As restrictions ease and more freedom beckons, the fun of long summer days on the beach now seems within reach. As well as the usual wonderful beach pastimes of sandcastles, kite flying, paddling and frisbee, perhaps a new game all friends and family could enjoy together would be a great addition. On the perfect and beautiful beaches Around Tenby, you have the most stunning Kubb court in the world.
Believed to be over a thousand years old, it was once played by Vikings and is popular in Scandinavian countries, where it is knick-named Viking Chess. In its most basic form, it is a classic two-team game, with a simple, portable kit that can easily be taken to a beach, park or garden. Simple to set up and with rules that children can master easily, teams of 1-6 can take part.
The equipment consists of ten small wooden skittles, in the form of oblong wooden blocks called Kubbs. There is also one larger skittle, which is the King, and six throwing sticks or batons. Your kit may also have four marker pegs. To mark out your “court” measure a rectangle with long strides and push your marker pins into the ground at each corner. For younger players 8 x 5 m (26 x 16 ft) is perfect, but courts can also extend to 10 x 8 m (33 x 26 ft). You can’t go wrong if you imagine a space the size of about ¼ of a tennis court.
Your “baselines” are the shorter ends and you place five upright Kubbs in an equal row along each of them. Right in the centre, on an imaginary parallel line (called the middle line) that divides the court between the baselines, place your King. Knocking him down last and winning the game is your ultimate aim!

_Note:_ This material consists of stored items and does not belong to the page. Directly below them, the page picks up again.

Relaxed structures: P-3m1 BaMg2Bi2(0001) on Immm CsO(010)

3 cells of BaMg2Bi2(0001) on 2 of CsO(010), with [01-10] along [100]; the film is strained by +2.7% and +1.7% in the plane and −1.4% along its normal. The learned potential PET-MAD placed the film on the substrate, for up to three pairs of terminations. DFT then relaxed up to 6 Å on each side of the interface, with the rest of the substrate held and the rest of the film rigid, and the same atoms of each slab alone.

The interface (9 Ba, 18 Bi, 24 Cs, 18 Mg and 24 O atoms), relaxed in r2SCAN+rVV10:
93
Lattice="-8.5614 0 0 -4.2807 -7.4847 0 0 0 56" pbc="T T F"
O -8.564 -7.478 7.276
O -4.283 -7.478 7.276
Cs -10.707 -5.69 7.821
Cs -6.426 -5.69 7.821
Cs -6.421 -1.786 7.813
Cs -2.14 -1.786 7.813
O -8.562 -0.004 8.779
O -4.281 -0.004 8.779
O -6.422 -3.743 10.309
O -2.142 -3.743 10.309
Cs -8.56 -5.585 11.089
Cs -4.279 -5.585 11.089
Cs -8.566 -1.895 11.088
Cs -4.285 -1.895 11.088
O -6.421 -3.742 11.819
O -2.14 -3.742 11.819
O -4.281 0 13.505
O 0 0 13.505
Cs -10.702 -5.622 14.258
Cs -6.421 -5.622 14.258
Cs -6.421 -1.863 14.258
Cs -2.14 -1.863 14.258
O -4.281 0 15.011
O 0 0 15.011
O -6.421 -3.742 16.697
O -2.14 -3.742 16.697
Cs -8.561 -5.605 17.45
Cs -4.281 -5.605 17.45
Cs -8.561 -1.88 17.45
Cs -4.281 -1.88 17.45
O -6.421 -3.742 18.203
O -2.14 -3.742 18.203
O -4.231 -0.017 19.905
O -0.037 -0.013 19.884
Cs -6.425 -5.625 20.609
Cs -2.136 -1.889 20.615
Cs -10.687 -5.685 20.704
Cs -6.41 -1.827 20.706
O -4.204 -0.015 21.402
O -0.063 -0.008 21.38
O -10.693 -4.188 23.169
O -6.418 -3.333 23.169
Cs -8.309 -5.59 23.937
Cs -4.472 -5.604 23.853
Cs -8.755 -1.917 23.864
Cs -4.035 -1.933 23.932
O -10.668 -4.034 24.644
O -6.388 -3.49 24.643
Mg -10.75 -4.747 26.502
Mg -6.468 -2.793 26.506
Bi -5.134 -0.024 27.194
Mg -2.214 -0.031 27.222
Bi -4.993 -5.07 27.593
Bi -9.279 -2.472 27.6
Ba -7.935 -5 29.692
Ba -3.656 -2.543 29.692
Ba -7.801 -0.029 29.697
Bi -10.755 -5.019 31.836
Bi -6.474 -2.524 31.836
Bi -2.194 -0.029 31.836
Mg -5.051 -5.019 32.742
Mg -9.332 -2.524 32.742
Mg -5.051 -0.029 32.742
Mg -10.747 -5.019 34.771
Mg -6.466 -2.525 34.771
Mg -2.185 -0.03 34.771
Bi -5.045 -5.019 35.676
Bi -9.326 -2.523 35.676
Bi -5.045 -0.029 35.676
Ba -7.899 -5.019 37.823
Ba -3.619 -2.524 37.823
Ba -7.899 -0.029 37.823
Bi -10.755 -5.019 39.968
Bi -6.474 -2.524 39.968
Bi -2.194 -0.029 39.968
Mg -5.051 -5.019 40.875
Mg -9.332 -2.524 40.875
Mg -5.051 -0.029 40.875
Mg -10.747 -5.019 42.903
Mg -6.466 -2.525 42.903
Mg -2.185 -0.03 42.903
Bi -5.045 -5.019 43.809
Bi -9.326 -2.523 43.809
Bi -5.045 -0.029 43.809
Ba -7.899 -5.018 45.975
Ba -3.618 -2.523 45.975
Ba -7.899 -0.028 45.975
Bi -10.756 -5.024 48.227
Bi -6.476 -2.529 48.227
Bi -2.195 -0.034 48.227
Mg -5.058 -5.02 48.718
Mg -9.339 -2.526 48.718
Mg -5.058 -0.03 48.718

The strained slab of P-3m1 BaMg2Bi2(0001) alone (9 Ba, 18 Bi and 18 Mg atoms), relaxed in r2SCAN+rVV10:
45
Lattice="-8.5614 0 0 -4.2807 -7.4847 0 0 0 35.84" pbc="T T F"
Mg -10.742 -5.027 6.992
Mg -6.462 -2.532 6.992
Mg -2.181 -0.037 6.992
Bi -5.042 -5.023 7.514
Bi -9.323 -2.528 7.513
Bi -5.042 -0.034 7.514
Ba -7.894 -5.024 9.79
Ba -3.613 -2.529 9.792
Ba -7.895 -0.034 9.79
Bi -10.753 -5.024 11.933
Bi -6.472 -2.529 11.933
Bi -2.192 -0.034 11.933
Mg -5.049 -5.025 12.84
Mg -9.33 -2.53 12.84
Mg -5.049 -0.035 12.84
Mg -10.744 -5.025 14.868
Mg -6.464 -2.53 14.868
Mg -2.183 -0.035 14.868
Bi -5.043 -5.024 15.774
Bi -9.323 -2.529 15.774
Bi -5.043 -0.034 15.774
Ba -7.897 -5.025 17.921
Ba -3.616 -2.53 17.921
Ba -7.897 -0.035 17.921
Bi -10.753 -5.024 20.065
Bi -6.472 -2.529 20.065
Bi -2.192 -0.034 20.065
Mg -5.049 -5.025 20.972
Mg -9.33 -2.53 20.972
Mg -5.049 -0.035 20.972
Mg -10.744 -5.025 23
Mg -6.464 -2.53 23
Mg -2.183 -0.035 23
Bi -5.043 -5.024 23.906
Bi -9.323 -2.529 23.906
Bi -5.043 -0.034 23.906
Ba -7.897 -5.024 26.073
Ba -3.616 -2.529 26.073
Ba -7.897 -0.034 26.073
Bi -10.754 -5.029 28.324
Bi -6.473 -2.535 28.324
Bi -2.193 -0.04 28.324
Mg -5.056 -5.026 28.815
Mg -9.336 -2.531 28.815
Mg -5.056 -0.036 28.815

As you all become more skilled and competitive it also gets funnier as everyone competes to play better. There is a knack for throwing the batons, they must be thrown underarm with the baton travelling end to end, not sideways or helicopter fashion. Once you have mastered this, the play becomes strategic as the game moves back and forward to each team’s advantage. You can really interrupt your opponent’s play by throwing the Kubbs back in certain areas, so they are a challenge to knock down again. And of course, there is elation if you are the lucky player who gets to knock down the King!
You will find the full rules here:
Kubb sets can be bought cheaply online, starting at about £17. For heavier, better quality and more durable ranges expect to pay about £30-£50. You can even buy small children’s sets for £9 for the really young ones, aged about 3-6. They are invariably plain unvarnished wood, so perhaps a lovely idea is to get the children to personalise your set by decorating the Kubbs, and most definitely the King. You could use brightly coloured markers or poster paints, or even print out images and glue and varnish them for a truly unique Kubb set. A coat of wax or tough varnish will help them withstand being clonked by the throwing sticks.
Kubb is such a fun game to play in the sunshine. It takes no time to set up and learn. It’s also good for you, expect plenty of bending and stretching, lots of steps and movement and lots of laughs. It’s suitable for most surfaces, with grass, gravel, sand, concrete and even snow, in true Scandi fashion, being ideal. Just try to ensure your pitch is flat and fairly smooth. Kubb is also an ideal game for the current times as families or groups can easily distance, keep hands and the batons sanitised or even have their own sets of batons colour coded with bright tape. As a basic set fits a box not much bigger than a large shoebox, it’s perfect to keep in the car for an impromptu game anytime!
But we warn you, prepare to be hooked and for Kubb to become a big part of your summer holidays because no one ever plays Kubb only once. If something lasts a thousand years, it’s for a good reason!